Bigfork junior Austin Cantrell had a rough start in school, particularly in dealing with bullying in his elementary years, but through a few adjustments and the game of football, he found a way to overcome it.
Cantrell, who started playing football in sixth grade, transferred from Bigfork Middle School to Swan River School during seventh grade to get a fresh start. It was there that he met eighth-grade teacher Todd Emslie, who mentored him and inspired him to channel his energy into football.
Although he took his eighth grade year off from football to focus on his studies and other life goals, Cantrell eagerly returned his freshman year and has been playing since.
“I didn’t play much my freshman year because I had taken a year off and I wasn’t ready,” Cantrell said. “Since then I’ve been lifting and working hard trying to prepare for the next level, which is hopefully college football.”
Ideally Cantrell would like to attend Montana Sate University and play football for the Bobcats.
“I think it would be fun, so I’ve been working hard to try to get there, but we’ll see what happens,” Cantrell said.

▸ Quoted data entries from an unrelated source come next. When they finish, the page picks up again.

crystal; space group; system; theory; remark; result
amorphous Mn57Al43 oxide; -; -; ML-r2SCAN+rVV10; a learned potential made the glass; formation energy -2.27 eV per atom
a-SiO₂/(Ba,Ra)O_x/a-HfO₂ (Ba:Ra = 50:50 in the interlayer); -; -; ML-r2SCAN; "a learned potential made the glass; this method failed a lab check; the HfO2 is largely crystalline"; V_th shift -1.271 V
triclinic V₂Mg₂O₇; P1̄; neutral vacant magnesium site (Va(Mg)), under magnesium-rich conditions; ML-r2SCAN; -; defect formation enthalpy ΔH_f 9.44 eV
In0.8125Al0.1875As/Al0.5625Ga0.4375Sb on In0.875Al0.125As(001); -; -; ML-HSE06+SOC; this method failed a lab check; E_c(Al₀.₅₆₂₅Ga₀.₄₃₇₅Sb) - E_c(In₀.₈₁₂₅Al₀.₁₈₇₅As) 1.04 eV
orthorhombic HgNiMg; Imma; -; ML-r2SCAN; -; ħω_p 4.84 eV
VPt/SiGe(110); -; -; ML-r2SCAN with HSE06 band edges; this method failed a lab check; n-type barrier height 0.79 eV
interface between Li(110) and Ni₂Si(210); -; -; ML-r2SCAN+rVV10; this method failed a lab check; work of separation W_sep 2.40 J/m²
Y4IrGa3; Pmm2; neutral Y vacancy, Y-rich; ML-r2SCAN; -; defect formation enthalpy ΔH_f 3.09 eV
monoclinic Cd₂SbBr; C2/c; -; ML-HSE06; -; estimated electronic band gap 1.24 eV
hexagonal VS₂ (101̄3); P6₃mc; -; ML-r2SCAN; -; r2SCAN E_ad(OH) 0.30 eV
MgAu(111)/Ti₂AlN(0001) junction; -; -; ML-r2SCAN+rVV10; this method failed a lab check; work of separation W_sep 3.38 J/m²
amorphous Y66Mo34 oxide; -; -; ML-r2SCAN+rVV10; a learned potential made the glass; Young modulus 90 GPa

Estimates, from a fitted model

# ML-estimated bulk modulus B [GPa]; ML-estimated enthalpy of formation [eV/at.]; ML-estimated melting point [K]; ML-estimated Debye temperature [K]; ML-estimated thermal conductivity λ [W/(m K)]
AlSiMo2: 200 -0.35 2000 450 20.0
Y0.24Nb5.76Fe7: 210 -0.12 1700 410 6.8
P-3m1 Sc5.64La0.36Sn2O: 90 -1.27 2000 340 4.46
B0.3O0.7N0.67: 13 -0.59 350 270 4.14
LaRu4Ge12: 130 -0.35 1500 360 2.81
Ba(SeO3)2: 30 -1.54 800 220 1.34
Ir4C5: 270 0.20 1700 340 27.0
MnNiB2F12: 19 -2.66 560 310 2.05
KAlSe2O6: 39 -1.82 1000 350 2.14
Er2Ge4N6C: 120 -0.67 1600 440 4.78
Ba6Ta2W2O15: 120 -3.03 2100 340 1.74
Ca1.94Sr0.06Mn3O8: 140 -2.44 1900 560 4.41
Mg3V2P2O11: 110 -2.85 1700 570 4.72
K4Sr5Al2Si4O18: 76 -3.17 1700 450 1.43
Fd-3m GdPd2: 120 -0.85 1700 230 16.2
MnNdAsO0.98F0.02: 74 -2.06 1800 290 4.75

formula & symmetry & theory & estimated band gap [eV] \\
\hline
Ba₂Ru₂O₇ & Ima2 & ML-HSE06 & 1.67 \\
Li3Zn4TaS8 & P-4 & ML-HSE06 & 2.49 \\
Na₅Cr(PO₄)₂F₂ & P3̄ & ML-HSE06 & 5.35 \\
C10H22O4 & P21/c & ML-DD-RSH-CAM with spin-orbit coupling & 10.26 \\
ML-r²SCAN gives neutral Vac$_{Ba}$ in Ba$_{3}$Sn$_{5}$ intermetallic (space group No. 63) (Ba-rich limit) a formation energy before relaxation of 2.9 eV.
Output of a DFT surrogate for real and hypothetical materials (not first-principles results):

Calculations on a H interstitial (H_i) in monoclinic strontium pyrovanadate (Sr2V2O7) [C2/m, monoclinic] with ML-DD-RSH-CAM (remark: further charges may be stable) yield an E(+1/0) - E_VBM of 3.66 eV.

Crystal	Space group	System	Theory	Change in net spin moment caused by a single vacancy [Bohr magnetons]
Mg₃Fe₄(PO₄)₆	P1̄, triclinic	neutral O monovacancy (V_O)	ML-r2SCAN+U	-0.002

One thing that could greatly help him on his way, financially anyway, is winning the Rudy Award — a scholarship contest for inspirational high school football players. The grand prize is a $10,000 scholarship and two runner-ups will receive $5,000. Additionally, one fan favorite will also win a $5,000 scholarship. A panel of celebrities and sports figures judges the awards, but fan voting is also a key factor that can be accomplished on the organization’s website www.highschoolrudyawards.com. Voting requires just the click of a button and the entry of a security code to prevent computerized voting. Site visitors can vote for multiple nominees and may also vote multiple times for the same nominee.
Nominations were open to high school football players who took part in the 2010 season on any prep team in the country. That group was narrowed down to 50 earlier this month and Dec. 27 voting will close and the candidates will number just 12. Cantrell is one of the 50 nominees seeking votes in hopes of becoming a finalist. More than one million votes have already been cast for the 50 players who hail from various states across the country.
Winning the award would cap off an already rewarding season for Cantrell who was named to the All-State list, as well as first team All-Conference defensive tackle and first team All-Conference offensive guard. He was also honored as the Vikings’ defensive MVP.
Cantrell credits his hours in the weight room for his improvements this year, but mostly he points to his coaches who he said he considers his friends and family.
“I feel like my coaches really made an impact on me,” Cantrell said. “Having coaches like John Little who allow me to lift every day has made such a big difference. I’m so thankful to our coaching staff and Emslie for giving me an opportunity to be a part of the team and do all of this.”
Even though socially Cantrell is still searching for his niche, football has given him a place to work out life’s problems.
“It is just nice to be able to be in a totally different world than the social environment,” Cantrell said. “It is all football talk. It is all mental and it is all physical on the field.”
His teammates are also teaching him the importance of trust, which can be hard when you grew up being picked on for being larger than you classmates.
“Football is a team sport and you have to rely on everyone out there,” Cantrell said. “In football you have to trust each other and have to give 100 percent all of the time.”
The gridiron and the weight room have also given Cantrell a place to set goals and build confidence.
“It gives me my own thing,” Cantrell said of lifting. “It is about how much I wanted to put into it. Did I want to lift eight months out of the year or just sit around? Football is an individual sport until you get on the field and then it turns into a team sport. It’s all about how much effort you want to put in.”
Cantrell and his fellow linemen were able to realize the benefit of their hard work and numerous hours of preparation this season as they were consistently credited by their coaches and teammates for substantial improvements from previous seasons.
“This year we were able to sub out linemen and we really learned where our strengths were and how to improve on the things we needed to,” Cantrell said.
He also added that this improvements wouldn’t have happened if it wasn’t for the Vikings’ scout team which helped the linemen “get to where they wanted to be before each game.”
Ultimately those strides in the linemen’s abilities helped lead the Vikings to a victory in the Class B State Championship game Nov. 20 — a day that Cantrell and his teammates will not soon forget.
“It was a year that made it all worth it,” Cantrell said. “It was an amazing thing. I am so proud of our team for what we accomplished.”
Although the season is over for this year, Cantrell is still staying focused on the things that help him get through this days.
“In a way football and lifting sort of relieves the things that happen during the rest of the day, he said. “If I’m in the weight room and I’m struggling to put up a lift, sometimes I focus on the frustrations of my day and it helps get that little more I need to achieve my goal.”
It is that desire to turn a bad experience from the past into a positive future that led to Cantrell being nominated for the Rudy Award and has helped him gain supporters beyond his coaches and family. The top 12 finalists for the Rudy Award will be announced Dec. 28 and the top four finalists will be revealed Jan. 18. An awards ceremony will follow Feb. 11.